Parameter | Description | Example |
---|---|---|
jfs.namespaces | The namespace supported by JindoFS. Separate multiple namespaces with commas (,). | test |
jfs.namespaces.test.uri | The storage backend of the test namespace. | oss://oss-bucket/ Note You can set the value to a directory in an OSS bucket. In this case, this directory
serves as the root directory, in which the test namespace reads and writes data. Generally,
you can set the value to an OSS bucket to ensure that the path is the same as that
in OSS.
|
jfs.namespaces.test.mode | The storage mode of the test namespace. Set this parameter to cache. | cache |
jfs.namespaces.test.oss.access.key | The AccessKey ID used to access the OSS bucket that serves as the storage backend. | xxxx Note We recommend that you store data in an OSS bucket that is in the same region and under
the same account as your EMR cluster. This ensures high performance and stability.

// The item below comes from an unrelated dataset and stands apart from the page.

Computed values

HISS gives intermetallic ZrRuCuZn (Pmmm, #47) a volume of 15.0 Å³/atom.
r²SCAN predicts that WYBaKO6 (F-43m, #216) has a volume of 14.5 Å³/atom.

In this case, you do not need to configure the AccessKey ID and AccessKey secret because
the OSS bucket allows password-free access from the EMR cluster.
|
jfs.namespaces.test.oss.access.secret | The AccessKey secret used to access the OSS bucket that serves as the storage backend. |
Save and deploy the JindoFS configuration. Restart Namespace Service in SmartData to use JindoFS.
Configure a metadata synchronization policy
In cache mode, some data may already exist in OSS before you configure JindoFS. In this scenario, after JindoFS is configured, the data and metadata are synchronized to JindoFS for future access. The data synchronization policy is that data is cached in the local cluster each time data is accessed. JindoFS supports two types of metadata synchronization policies: interval policy and loading policy.
-
Interval policy:
You can set the namespace.sync.interval parameter to specify the synchronization interval. The default value is -1, which indicates that JindoFS does not synchronize metadata from OSS.
- If you set this parameter to 0, JindoFS synchronizes metadata from OSS each time data is accessed.
- If you set this parameter to a value greater than 0, JindoFS synchronizes metadata from OSS at intervals of the set value in units of
seconds.
Note For example, if you set this parameter to 5, JindoFS synchronizes metadata from OSS every 5 seconds.
-
Loading policy:
You can set the namespace.sync.loadtype parameter to specify the loading policy. Valid values are never, once, and always. never indicates that JindoFS never synchronizes metadata from OSS. once indicates that JindoFS synchronizes metadata from OSS only once. This is the default value. always indicates that JindoFS synchronizes metadata from OSS each time data is accessed.
Note The namespace.sync.loadtype parameter takes effect only when you do not specify the namespace.sync.interval parameter.